# [The task]
According to the article on the Columbus monument in New York, in what year was the Italic Institute of America founded?

# [Page excerpt]
NEW YORK—On a Friday afternoon in late September, a 125-year-old monument to Christopher Columbus stood enclosed by fences in a roundabout in Manhattan. The statue, which gives its name to Columbus Circle, needed extra protection; a few days earlier, a smaller statue of the Genoese sailor had been vandalized in the adjacent Central Park.
The monument at Columbus Circle has been a source of controversy since early August, when Mayor Bill de Blasio announced a new campaign to clear the city of “hate symbols.” De Blasio didn’t specify whether this statue would be targeted, but many Italian Americans, for whom Columbus symbolizes their integration in American society, took the mayor’s ambiguity as a sign that it might be taken down.
The figure of Columbus is currently under review in several cities across the US, with critics arguing that the Genoese was a facilitator of genocide, rather than an honorable explorer. City councils in Seattle, Los Angeles and Denver have already pushed to adopt Indigenous People Day in place of Columbus Day. Moreover, de Blasio’s initiative came in a moment of heated national debate over the removal of monuments to Confederate generals. Only a week earlier, the removal of a General Robert E. Lee statue in Charlottesville, Virginia, resulted in violent clashes between white supremacists and people who protested their presence.
In New York, the potential removal of the Columbus monument has become a tug of war between De Blasio, who is Italian-American, and Italian-American businessmen. For decades, Columbus Day has been a source of pride for the latter, who conduct parades and public speeches every year.
John Mancini, the director of the Italic Institute of America, vigorously defends Columbus’s historical legacy. His non-profit organization, founded in 1987, distributed leaflets that emphasize the sailor’s audacity, as well as his “Italic ethnicity” and his contribution to the expansion of Christianity.
Echoing complaints expressed by fellow Italian Americans, Mancini considered that removing the statue would be an insult to the whole community. He criticized City Council Speaker Melissa Mark-Viverito, who declared that “there should be no monument or statue of Christopher Columbus based on what he signifies to the native population.”
“They use revisionist history to dump everything on Columbus,” Mancini said over the phone. “But he was just a victim of circumstances and his historical context.”
The symbolic importance of Columbus for Italian Americans has its roots in the late 19th century, when more than four million Italians arrived in the US. As Mancini said, these first migrants were subjected to discrimination, racial profiling and even mob violence. In March 1891, a mob lynched 11 Italians in New Orleans in retaliation for the murder of a police chief.

# [Information shown]
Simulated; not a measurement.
{"material": "Pm-3m AuZn(111) on Fm-3m Au(111)", "family": "joints between two conductors", "design": {"substrate": "Au", "film": "AuZn", "fit": 1}, "method": "One abrupt interface between two stoichiometric slabs in vacuum, at 0 K, with the film strained to the substrate. Indices are on the axes of each space group's standard setting. Each crystal was relaxed beforehand in r²SCAN+rVV10 in VASP. The learned potential PET-MAD ranked its faces and endings, and with D3 chose the arrangement, and but for magnetic metals and some other magnets set the film's thinning and inner displacements and each slab's far face, which DFT holds as they are. r²SCAN+rVV10 in our DFT code (PAW, 480 eV, dipole correction) relaxed up to 6 Å on each side of the interface, and the same atoms of each slab alone, for up to three pairs of endings. The values are those of the pair with the highest work of separation less the cost of its two cuts, which is the potential's less what the bare slabs gain in DFT.", "check_against_measurements": {"summary": "The works were compared with published values for 30 pairs. The 6 pairs of solid elements, whose values rest on estimated surface energies, were 0.27 J/m² off (root mean square), but the 24 of a metal on a carbide, nitride or boride, mostly measured as liquid drops and then raised by 28% (the median by which the solid metals' calculated surface energies exceed their liquids' measured surface tensions), were 1.3 J/m² too high on average, and their differences hardly beat predicting none (1.15 against 1.26 J/m²). The work functions of 41 faces, nearly all of elements, were 0.31 eV off, and 0.11 eV too low on average. Works between other compounds, and the distance, are unchecked. About a fifth of the library was added after this comparison: most of its magnets, ordered alloys and semimetals, every crystal of over 24 atoms, and those with Pr, Nd or a noble gas.", "properties": {"work of separation": {"bar": "missed, with an error in a change of 1.18 J/m², against a bar of 0.45 and 1.44 for predicting no change", "least_change_taken_as_resolved": "1.45 J/m²"}, "contact potential": {"bar": "missed, with an error in a change of 0.41 eV, against a bar of 0.30 and 0.82 for predicting no change", "least_change_taken_as_resolved": "0.45 eV"}}}, "warnings": ["Nothing tests how far the two crystals would react in time, or whether this interface could be grown. Other faces, endings or oxygen contents can give very different values."], "substrate": {"formula": "Au", "space_group": "Fm-3m", "lattice_lengths_A": [4.112, 4.112, 4.112], "face": "(111)", "cells_in_the_ending": 1, "outer_planes_before_relaxing": "Au, Au at 2.4 Å", "bare_work_function_eV": 5.25}, "film": {"formula": "AuZn", "space_group": "Pm-3m", "lattice_lengths_A": [3.14, 3.14, 3.14], "face": "(111)", "cells_in_the_ending": 1, "outer_planes_before_relaxing": "Zn, Au at 0.9 Å, Zn at 1.8 Å, Au at 2.7 Å", "on_the_relaxed_bare_face": "each element's outermost atom lies at a depth of 0.0 Å for Zn and 0.3 Å for Au", "note": "The lattice lengths are the unstrained crystal's, and the bare levels the strained film's.", "bare_work_function_eV": 4.6}, "fit": "3 cells of AuZn(111) on 7 of Au(111), with [11-2] along [2-31], in 51.2 Å² and 77 atoms; the film is strained by +0.0% and +0.0% in the plane and +0.3% along its normal", "values": {"work_of_separation_J_per_m2": 2.16, "shortest_distance_across_A": 2.46, "contact_potential_eV": -0.65}, "standard_errors": {"work_of_separation_J_per_m2": 0.01, "contact_potential_eV": 0.02, "shortest_distance_across_A": 0.11}, "definitions": {"work_of_separation_J_per_m2": "The energy to part the interface into two relaxed slabs, with the film still strained.", "shortest_distance_across_A": "The shortest distance between an atom of the substrate and one of the film.", "contact_potential_eV": "The film's work function less the substrate's, on the bare faces that join.", "standard_errors": "Rough allowances for tied endings, a field in a slab, charge in r²SCAN's bands or a semimetal's gap on the k-mesh. They aren't statistical, and leave out the method's own error."}, "search": ["the learned potential PET-MAD, with D3's dispersion, relaxed 32 placings of 2 pairs of endings, and has a work of separation of 2.17 J/m² for this one", "AuZn ends, before relaxing and in one cell of its face, in Zn, Au at 0.9 Å, Zn at 1.8 Å, Au at 2.7 Å"], "other_endings": ["in the same DFT with AuZn ending in Au, Zn at 0.9 Å, Au at 1.8 Å, Zn at 2.7 Å, which ranks 0.05 J/m² behind: contact potential −0.62 eV and work of separation 2.13 J/m², with a bare work function of 4.63 eV for AuZn and Zn–Au nearest across (its joined cell's furthest atom, of Zn, moved 0.76 Å)", "another pair of endings ties with the first, in this ranking or in the potential's alone, so its values could have come first"], "bonding": "shortest distance across 2.46 Å (Zn–Au, the film's atom first); contacts within 1.17 times their covalent radii and 0.7 Å of both atoms' shortest: Zn–Au 17.6 per nm² at 2.46–2.97 Å, Au–Au 7.8 per nm² at 2.82–2.98 Å", "structure": {"cell_A": [[-1.454, 7.554, 0.0], [-5.815, -5.036, 0.0], [0.0, 0.0, 36.0]], "symbols": "Au Au Au Au Au Au Au Au Au Au Au Au Au Au Au Au Au Au Au Au Au Au Au Au Au Au Au Au Au Au Au Au Au Au Au Au Zn Au Zn Au Zn Au Zn Au Zn Au Zn Au Zn Au Zn Au Zn Au Zn Au Zn Au Zn Au Zn Au Zn Au Zn Au Zn Au Zn Au Zn Au Zn Au Zn Au Zn", "substrate_atoms": 35, "positions_from_the_learned_potential_A": [[-4.36, -0.84, 6.54], [-4.36, -2.52, 8.97], [-2.91, -1.68, 11.34], [-4.37, -0.82, 13.77], [-4.32, -2.58, 16.02], [-5.81, 1.68, 6.54], [-5.81, -0.0, 8.97], [-4.36, 0.84, 11.34], [-5.81, 1.65, 13.7], [-5.85, 0.01, 16.28], [-2.91, 1.68, 6.54], [-2.91, -0.0, 8.97], [-1.45, 0.84, 11.34], [-2.9, 1.66, 13.75], [-2.9, 0.0, 16.27], [-4.36, 4.19, 6.54], [-4.36, 2.51, 8.97], [-2.91, 3.36, 11.34], [-4.33, 4.19, 13.7], [-4.42, 2.47, 16.06], [-5.81, -3.36, 6.54], [-1.45, 7.55, 8.97], [-5.81, 3.36, 11.34], [-5.83, -3.33, 13.66], [-0.03, 0.06, 15.95], [-1.45, 4.19, 6.54], [-1.45, 2.51, 8.97], [-5.81, -1.68, 11.34], [-1.46, 4.21, 13.76], [-1.41, 2.53, 16.15], [-1.45, -0.84, 6.54], [-2.91, 5.03, 8.97], [-1.45, 5.88, 11.34], [-1.5, -0.87, 13.74], [-2.92, 5.01, 16.36], [-5.49, 3.47, 29.46], [-1.61, 6.82, 29.05], [-0.64, 1.79, 28.08], [-5.49, 3.47, 26.91], [-1.62, 6.82, 26.17], [-0.65, 1.79, 25.27], [-5.49, 3.47, 24.31], [-1.61, 6.83, 23.4], [-0.61, 1.79, 22.54], [-5.48, 3.47, 21.46], [-1.64, 6.81, 20.76], [-0.55, 1.78, 19.77], [-5.58, 3.47, 18.63], [-1.73, 6.63, 18.18], [-1.12, 4.31, 29.46], [-3.06, 2.63, 29.05], [-3.55, 5.14, 28.08], [-1.13, 4.31, 26.91], [-3.07, 2.63, 26.17], [-3.55, 5.15, 25.27], [-1.13, 4.31, 24.31], [-3.07, 2.63, 23.4], [-3.57, 5.11, 22.5], [-1.11, 4.31, 21.63], [-3.04, 2.63, 20.74], [-3.61, 5.08, 19.69], [-1.11, 4.25, 18.96], [-3.04, 2.63, 18.15], [-2.58, 0.11, 29.46], [-4.52, -1.57, 29.05], [-5.0, 0.95, 28.08], [-2.59, 0.11, 26.91], [-4.52, -1.57, 26.17], [-5.01, 0.95, 25.27], [-2.58, 0.11, 24.31], [-4.52, -1.57, 23.4], [-5.02, 0.98, 22.52], [-2.58, 0.12, 21.69], [-4.5, -1.55, 20.74], [-5.04, 1.04, 19.74], [-2.54, 0.16, 19.08], [-4.48, -1.32, 18.15]], "relaxed_positions_A": [[-4.36, -0.84, 6.54], [-4.36, -2.52, 8.97], [-2.91, -1.68, 11.34], [-4.38, -0.81, 13.77], [-4.32, -2.58, 15.98], [-5.81, 1.68, 6.54], [-5.81, -0.0, 8.97], [-4.36, 0.84, 11.34], [-5.82, 1.65, 13.67], [-5.87, 0.01, 16.27], [-2.91, 1.68, 6.54], [-2.91, -0.0, 8.97], [-1.45, 0.84, 11.34], [-2.88, 1.66, 13.74], [-2.9, -0.01, 16.24], [-4.36, 4.19, 6.54], [-4.36, 2.51, 8.97], [-2.91, 3.36, 11.34], [-4.32, 4.18, 13.68], [-4.42, 2.45, 16.02], [-5.81, -3.36, 6.54], [-1.45, 7.55, 8.97], [-5.81, 3.36, 11.34], [-5.82, -3.32, 13.64], [-0.03, 0.06, 15.9], [-1.45, 4.19, 6.54], [-1.45, 2.51, 8.97], [-5.81, -1.68, 11.34], [-1.46, 4.22, 13.76], [-1.41, 2.52, 16.13], [-1.45, -0.84, 6.54], [-2.91, 5.03, 8.97], [-1.45, 5.88, 11.34], [-1.51, -0.88, 13.72], [-2.93, 5.0, 16.36], [-5.46, 3.47, 29.41], [-1.58, 6.83, 29.01], [-0.61, 1.79, 28.04], [-5.46, 3.47, 26.86], [-1.59, 6.83, 26.13], [-0.62, 1.8, 25.22], [-5.46, 3.48, 24.27], [-1.58, 6.83, 23.36], [-0.58, 1.8, 22.49], [-5.47, 3.47, 21.38], [-1.63, 6.81, 20.73], [-0.53, 1.77, 19.69], [-5.58, 3.48, 18.52], [-1.71, 6.64, 18.15], [-1.09, 4.31, 29.41], [-3.03, 2.64, 29.01], [-3.52, 5.15, 28.04], [-1.1, 4.31, 26.86], [-3.04, 2.63, 26.13], [-3.52, 5.15, 25.22], [-1.1, 4.32, 24.27], [-3.04, 2.64, 23.36], [-3.55, 5.12, 22.45], [-1.09, 4.32, 21.6], [-3.01, 2.65, 20.72], [-3.63, 5.08, 19.6], [-1.12, 4.24, 18.93], [-3.04, 2.62, 18.12], [-2.55, 0.12, 29.41], [-4.49, -1.56, 29.01], [-4.97, 0.95, 28.04], [-2.56, 0.12, 26.86], [-4.49, -1.56, 26.13], [-4.98, 0.96, 25.22], [-2.55, 0.12, 24.27], [-4.49, -1.56, 23.36], [-4.99, 1.0, 22.46], [-2.57, 0.12, 21.65], [-4.5, -1.55, 20.71], [-5.03, 1.06, 19.65], [-2.53, 0.17, 19.03], [-4.48, -1.31, 18.12]], "largest_force_eV_per_A": 0.019}, "run_times": ["structure search with the learned potential PET-MAD and D3 (77 atoms): 101 s on 16 vCPUs (AMD EPYC).", "r²SCAN+rVV10 relaxation of a slab in our DFT code, 5 runs (35 to 77 atoms): 81 to 388 s each on 16 vCPUs (AMD EPYC, Intel Xeon).", "r²SCAN+rVV10 single point of a slab in our DFT code, 5 runs (35 to 77 atoms): 49 to 239 s each on 16 vCPUs (AMD EPYC)."]}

# [Solution to this exercise]
1987